With the Whole Foods deal, Amazon acquires 460 stores. Right now, Wal-Mart has over ten times as many stores (4,700) yielding a footprint that brings groceries with 10 miles of 90% of all Americans.

Bezos' move looks shrewd. However, with the likes of Uber, Lyft and forth-coming self-driving cars, what looks a smart move will seem to be a price-y investment that likely will yield low returns.

In a few years, all of the major players will be delivering groceries door-to-door. That said, such innovation (changing behavior) still requires people to change.

While it seemed relatively easy to train Americans to order from online laptops, a books, pairs of cross-trainers, and even airline tickets, it is another thing to get Americans to order fresh groceries. When it comes to fresh kill food, people like to look first.

Also, Whole Food stores typically are standalone box stores of a certain footprint, which even if cleared and used for warehouses, would be quite small compared to the typical Costco store.

Supermarket chains already are served by regional distribution centers. They have expertise in this area, especially in produce and meats.

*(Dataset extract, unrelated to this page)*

Surrogate-model predictions for materials that may not exist (not calculations):

1. melt-quenched amorphous Hf0.39Zn0.37Zr0.24O1.63: ML-r2SCAN+rVV10 (remark: a learned potential made the glass) density 7.34 g/cm³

It is cheaper to increase the density of those while shuttering comparatively smaller supermarket stores than it is to try to force supermarket stores into the roll of distribution center.

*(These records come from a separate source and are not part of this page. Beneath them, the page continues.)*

A fitted model's guesses for possibly hypothetical materials (not first-principles results).

With ML-DFT-r2SCAN, we obtain for stannite Ag2CdSnS4 a bulk modulus (K) of 58 GPa.
With ML-DFT-r2SCAN, we obtain for cubic CdTe3H9Br3O6 (space group No. 217) a bulk modulus (K) of 22 GPa.
With ML-DFT-r2SCAN, we obtain for monoclinic Ta4Nb5Pt2 (space group No. 12) a bulk modulus (K) of 212 GPa.
Calculations on orthorhombic Mg2PtSn4 (space group No. 38) with ML-DFT-r2SCAN yield a bulk modulus (K) of 60 GPa.
With ML-DFT-r2SCAN, we obtain for trigonal Ta3Re2B2 (space group No. 143) a bulk modulus (K) of 308 GPa.
Calculations on orthorhombic La5Sc4S (space group No. 71) with ML-r2SCAN+rVV10 yield a bulk modulus (K) of 37 GPa.
Calculations on monoclinic Y2V3O9 (space group No. 4) with ML-r2SCAN+U yield a bulk modulus (K) of 172 GPa.
Calculations on Cs3LaP2S8 (space group P21) with ML-r2SCAN+rVV10 yield a bulk modulus (K) of 18 GPa.
With ML-DFT-r2SCAN, we obtain for orthorhombic Y2TaPt4Si3 (space group No. 38) a bulk modulus (K) of 173 GPa.
With ML-r2SCAN+rVV10, we obtain for triclinic C13H7CdAlO5 (space group No. 2) a bulk modulus (K) of 19 GPa.
Calculations on orthorhombic argentous oxide (space group No. 62) with ML-DFT-r2SCAN yield a bulk modulus (K) of 81 GPa.
Calculations on InSi18As6 (space group C2/m) with ML-DFT-r2SCAN yield a bulk modulus (K) of 31 GPa.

As it is, Wal-Mart offers curbside pickup of groceries ordered online at 1.5 times stores (700) as Whole Foods has locations. Wal-Mart expects to add 300 more stores by 2018.

On the upside, Amazon gained over $14 billion on its market capitalization after announcing the $13.6 billion deal. Some will claim that Amazon acquired the deal for free. However, that market cap can disappear as quickly as it materialized.

Many believe this deal is a game changer.

"The Whole Foods purchase changes the landscape dramatically." ~ Will Oremus, Slate
"Amazon agreed to buy the upscale grocery chain Whole Foods for $13.4 billion, in a deal that will instantly transform the company that pioneered online shopping into a merchant with physical outposts in hundreds of neighborhoods across the country." ~ Nick Wingfield and Michael J. de la Merced, New York Times
"For anyone in the business of selling, supplying or hauling groceries: Things just got real. Amazon.com's $13.7 billion purchase of Whole Foods instantly makes it a major player in the U.S. grocery industry and that leaves a lot for shoppers, retailers and other companies involved in the industry to chew on." ~ Zlati Meyer, USA Today
Combined, Amazon and Whole Foods might account for about 3.5% grocery spending in the United States, making the combined firm the country’s fifth-largest grocery retailer.



The long run on this Amazon-Whole Foods deal looks pedestrian.